What I took away from this is that no matter how powerful, successful, pretty or smart a woman is, she can still be monumentally crazy. 200 years after Barnabus’ imprisonment, Angie has built an empire, is (still) a witch, and haves whatever she wants. Except the love of a single man. When she learns that Barnabas has risen, she attempts to get him back.

I don’t know where Tim was headed with this one, but he missed the exit.

The Five Year-Engagement

Ugh… Ouch… *gut punch*…

Yep, that pretty much sums up how I feel about The Five-Year Engagement. Instead of just being critical, I have a way to fix this film. Make it a short. Use the first 15, and the last 10 min, then it would be great. Now I shall get back to the negative.

This was so bad on many fronts, I’m not sure where to start… I think main area of suckiness is that it didn’t know where to go. Tom Solomon (Jason Segel) is a successful sous chef of a San Francisco restaurant. Violet Barnes (Emily Blunt) is a student who gets accepted into a grad program in Michigan. Tom give up a promotion, (that he learns of after he has decided to move with Violet), to be the head chef of the owners new restaurant, The Clambar. As you can infer from the title, the engagement process is not a smooth one, and gets dragged out for, you guessed it, 5 years.

During this time, Tom is unable to be happy. He has given up his dream to follow the woman he loves across the country. His and Violet’s journey is not funny nor interesting. It’s sad and depressing. It seems more like a lesson in not being stupid about giving up the awesome things you have in a desperate hope that a single individual is the one for you.

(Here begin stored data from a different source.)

According to vdW-DF3-opt1, a (110) slab of Ca2Nb2O7 [C2/m] (10.9 Å film) (remark: doubtful: it includes the strain energy of another functional's geometry) has a specific surface energy of 0.87 J/m^2.

According to GGA-PBEsol, a (001) slab of Sc5Co2 [C2/c] (6.3 Å film) has a density of states N(E) averaged over approximately EF ± 0.2 eV of 1.121 states/eV per atom.

According to r²SCAN, MgIrRhAl [F-43m] has a density of states N(E) averaged over approximately EF ± 0.2 eV of 0.247 states/eV per atom and a mean magnitude of the group velocity on the Fermi surface of 9.951 10⁵ m/s.

At the r²SCAN level, BeZnSiGeAs4 [I-4] shows a calculated bandgap energy of 0.97 eV.

At the HSE12s level, NaBaHgBi [F-43m] shows a calculated largest energy gap near the Fermi level of 0.948 eV and a calculated energy gap between occupied and unoccupied states of 0.948 eV.

According to HSE, a (110) slab of beta-PbO2 [P4_2/mnm] (7.1 Å film) has a calculated bandgap energy of 1.34 eV. In experiments on bulk PbO2 (β, P42/mnm), the optical gap is 1.7 eV.

According to DFT-LDA, the (010) surface of Al3BP3As [Pmm2] (9.3 Å film) has a CBM depth below vacuum of 5.15 eV.

At the r2SCAN+SOC level, La2BiTe [I4_1/amd] shows a density of states N(E) averaged over approximately EF ± 0.4 eV of 0.513 states/eV per atom.

According to r²SCAN, Ir substituting for Si in Fe5Si3 [P63/mcm] (1 in 12) (remark: doubtful: the cells may differ in a second way, such as a distortion that only some of them made, so their differences needn't come from the stated change) has a density of states N(E) averaged over approximately EF ± 0.4 eV of 0.588 states/eV per atom, a spin polarisation near the Fermi level of -49.30 %, a net μ_spin per cell of 41.66 μ_B and a highest spin magnetic moment among all atomic sites of 2.940 μ_B.

According to WC, Cu replacing Rh (13-fold site) in MoRh3Al2 [P4/mmm] (1 in 12) has a density of states N(E) averaged over approximately EF ± 0.4 eV of 0.451 states/eV per atom.

According to GGA-PBEsol, Sc2Ru6B [Fm-3m] has a density of states N(E) averaged over approximately EF ± 0.4 eV of 1.275 states/eV per atom.

According to SCAN+rVV10, a (100) slab of CaPtGe [Imm2] (10.8 Å film) (remark: doubtful: it includes the strain energy of another functional's geometry) has a specific surface energy of 1.38 J/m^2.

At the MACE-MPA-0 (machine-learned potential) level, Ba5Bi2O2 [C2/m] shows a V/N of 36.4 Å3/atom.

At the r²SCAN level, ordered Pb2SnTe1.5Se1.5 [C2/m] shows a ΔEf of -0.48 eV per atom.

At the TASK level, a (001) slab of Ca2NbN3 [C2/c] (10.5 Å film) shows a calculated Eg (direct) of 2.784 eV.

According to r2SCAN+SOC, Ba replacing Sr (9-fold site) in Sr5Ag2In [Fmmm] (1 in 20) (remark: doubtful: it includes the strain energy of another functional's geometry) has a substitutional energy of 0.11 eV.

According to BEEF-vdW, a (110) film of MoNi2Zn (about 7 Å thick, with Cr for the outermost Mo) has a WF of 4.67 eV.

At the HSE06+D3(BJ) level, Pd substituting for Ga in hexagonal GaTe [P63/mmc] (1 in 16) (remark: doubtful: it includes the strain energy of another functional's geometry) shows a substitutional energy of 1.34 eV.

At the HSE level, PbTi2O5 [Pmmn] shows a calculated largest energy gap near the Fermi level of 4.067 eV and a calculated energy gap between occupied and unoccupied states of 4.067 eV.

At the EAM (force field) level, Au9Cu2Ag [Cmmm] shows a B0 of 159 GPa.

At the mBEEF level, a (10-10) slab of In3P2As [P6_3mc] (7.3 Å film) shows a CBM depth below vacuum of 4.07 eV.

At the rev-vdW-DF2 level, neutral antisite Si on the Nb sublattice in TiSiNbGe3 [C2] (36-atom cell, from the pure elements) (remark: doubtful: it includes the strain energy of another functional's geometry) shows a formation energy of 3.84 eV.

According to HSE, HgP2 [P6_3/mmc] has a calculated Eg (direct) of 0.330 eV.

According to GGA-PBEsol, a neutral O vacancy (2-fold site) in K2SrCr2O8 [R-3m] (52-atom cell, from the pure elements) (remark: doubtful: the cell's symmetry or starting geometry may have kept it from a lower structure) has a formation energy of 4.11 eV.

While in Michigan, the best job Tom is able to find is at a sandwich shop. A large step down from sous chef. As the years go by, he adopts some hobbies including hunting, camping, brewing his own mead, and sweater knitting. During his hunting phase, he dresses everything in the house in carcasses of animals. And grows out lamb chop side burns. Violet has a moment where her professor misreads her signals and goes in for the kiss. This creates more unfunny issues. Jason Segal is also in danger of becoming the male version of Julia Roberts, right behind Hugh Grant.

They ultimately break up and try to proceed. Tom back in San Fran, with Violet staying in Michigan. MORE depression…

Here comes the spoilage, they eventually get together!!! Back to the goodness of this film. The opening is cute, where Tom has an elaborate plan to propose, during which flashbacks are inserted to show how they met at a costume party. Now jump to the end->  Violet has an argument with her sister Suzie (Alison Brie) while they use the voices of Elmo and Cookie Monster. Violet hatches an elaborate plan to propose to Tom. And if he accepts, they will get married right then. He does, they do, and it is truly heartwarming!

Jason, JuddNicholas, I expected more. The shock and awww… idea used in previous movies just doesn’t work here. Tom falling asleep in the snow and losing a toe. The aforementioned house covered in carcasses. Violet getting shot with a crossbow. Grandparents dying off before the wedding. Using Alex (Chris Pratt) as the abrasive comedic foil, he’s too abrasive. Oh yeah, forgot to mention he knocks up Suzie early in the movie and they end up married and ultimately ends up a good father and husband. Yet he retains too much abrasiveness to become likable. I’d rather see the characters die in a firey train wreck, then I might have some sympathy.